Assuming that the shooter can see where the bullets are hitting the target, and assuming the sights can't be adjusted, it should just be a matter of adjusting the point of aim to acquire the desired point of impact. If the first shot hits a few inches left of the bullseye, aiming the next a few inches to the right of the bullseye should produce the desired result, if the problem is really the sights and not the shooter.
Well, apart from the obvious - get some glasses that correct astigmatism, I imagine practicing enough to know exactly how far off the target you end up hitting due to your visual defect, and then correcting for it would do the trick. Snipers calculate all sorts of variables when they are lining up the shot, this is just another thing to correct for.
I'm confused, TBH. Are you talking about shooting with bad vision, or shooting a gun where the sights are off? Either can be corrected (unless one is legally blind, of course, and then no one would put a gun in your hand) so the question in my mind is why they aren't.
Actually, the legally blind can hunt in several states, including Michigan, though they must have a sighted person along, of course. Somebody has to drive.
You just wear glasses for bad eyesight. If the sights are not set correctly in archery you set your sights by trial and error. You take a shot and modify windage and elevation according to where you hit. I's the same thing if your bow doesn't have any sights, muscle memory and eye coordination correct the the error for you, if you are experienced enough. (I have twelve years of archery experience, in various styles.)
In archery you aim above the bullseye allowing for the arc of the arrow's flight. With a gun sight, I saw one of those skilled sniper documentaries several months back. He had a very refined method of how far above and to the side of the target to aim because of that weapon's ballistic dynamics and the distance.
This is a bit vague and not entirely true. An instinctive shooter will see only the target in focus, and use his peripheral vision to see the arrowhead, placing it below the target at most distances (for anything over ten meters at least). Look up the "gap shooting" technique for further readings.
I defer to your expertise when it comes to the finer points and more professional shooting techniques. However, I sight my aim with the arrow and I line it up above the bullseye and I was the top shooter in my college class years ago.
I want to point out that I was not trying to undermine you, I just didn't want the thread opener to get confused.

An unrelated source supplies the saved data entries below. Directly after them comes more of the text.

Computed values

[r2SCAN meta-GGA] triclinic TlV2Cl8 (space group #2) (remark: the magnetic order is undecided): net spin moment = 0.27 Bohr magnetons per atom
[HSEsol] rhombohedral CsErSe2 (space group #166) (remark: 4f moments left out): net spin moment = 0.00 Bohr magnetons per atom
[r2SCAN meta-GGA] tetragonal CuHg3Se4 (space group #121): net spin moment = 0.00 Bohr magnetons per atom
[r2SCAN meta-GGA] tetragonal FeGa2Se4 (space group #111): net spin moment = 0.00 Bohr magnetons per atom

| formula | space group | case | theory | remark | γ_surf [J m-2] |
|---|---|---|---|---|---|
| SrZr2O5 | Pnma, orthorhombic | (201) facet | DFT-r2SCAN | - | 0.91 |
| Sc2IrGa | P4/mmm, tetragonal | (110) facet | DFT-r2SCAN | - | 1.42 |
| Cr3Si-type V3Pt | - | (211) facet | DFT-r2SCAN | - | 2.76 |
| AgZnGaTe3 | P-4, tetragonal | (001) facet | r2SCAN+rVV10 | - | 0.43 |
| alpha-zinc orthovanadate | - | (130) facet | r2SCAN+rVV10 | - | 0.92 |
| Sc5Ga3 | C2/m, monoclinic | (10-1) facet | DFT-r2SCAN | - | 1.37 |
| TlFe2Cl6 | C2/c | (110) surface | DFT-r2SCAN | - | 0.06 |
| Ba2YInSe5 | Cmc2_1, orthorhombic | (113) facet | DFT-r2SCAN | may be polar | 0.53 |
| Ti2NbBi | P4_2/mmc, tetragonal | (100) facet | DFT (LDA) | - | 1.73 |
| ZrNb2C2 | Immm, orthorhombic | (001) facet | DFT-r2SCAN | - | 2.72 |
| Rh3ZnAl2 | P4/mmm | (110) surface | DFT-r2SCAN | - | 2.16 |
| Sr3MgSi8 | R32 | (12-32) surface | DFT-r2SCAN | - | 0.79 |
Compound  Symmetry  System  experiment  Functional  Remark  Result
BiAlO3  P63/mmc  on the lattice of InAlO3  -  PET-OMat-S (machine-learned potential)  without LO-TO splitting  maximum zone-center phonon frequency (no LO-TO splitting) 961 cm-1
Mg2ZrTiO6  I4mm  at 5 GPa  -  HSE06  -  computed minimum direct energy gap 4.316 eV
Ti3MoSi8  Amm2  -  -  LDA  -  heat of formation -0.56 eV/atom
AuAsF4  Cmmm  -  -  HSE06@PBE  -  computed minimum direct energy gap 2.567 eV
SnSi5Ge6  C2  -1% biaxial strain in the (010) plane  -  PET-MAD-S 1.6 (machine-learned potential)  -  lowest optical phonon frequency at Γ (imaginary shown as negative) 77.48 cm-1
MgI2 (magnesium iodide)  R-3m  -2.4% biaxial strain in the (0001) plane, other dimensions held  -  PBE+D3(BJ)  -  lowest optical phonon frequency at Γ (imaginary shown as negative) 67.27 cm-1
Zn2SeTe  P3m1  -  ZnSe0.5Te0.5 (alloy, F-43m): band gap 2.3 eV  PBEsol  -  computed VBM–CBM gap 0.46 eV
Al2B3N3P2  Cm  at 5 GPa  -  r²SCAN  -  a-axis length 9.693 Å; unit-cell edge length b 3.042 Å; unit-cell edge length c 7.486 Å; density 3.205 g cm⁻³; mean distance to the closest neighbouring atom 1.702 Å; shortest center-to-vertex distance in the Al coordination polyhedron 1.862 Å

Are you putting your shooter in the position where he's lost or broken his glasses and has to adjust? Or, again, is it the gunsight that's bad?
Last time I tried to wear glasses to correct for astigmatism, my eyes went numb and I was lucky that I could adjust. I was too blind to appreciate a video-based art exhibit, but I could walk across the city without resorting to the blind tricks I once read about in a fiction book. It was probably like a glasses-wearer loosing his glasses, but somehow inverted. (At that point, wearing the glasses and not wearing the glasses was the same.) I'm going with "gunsight is bad" and adapting it to archery because I've developed a few metaphors involving silver platters for mirror and driving someone else's car without messing with the settings.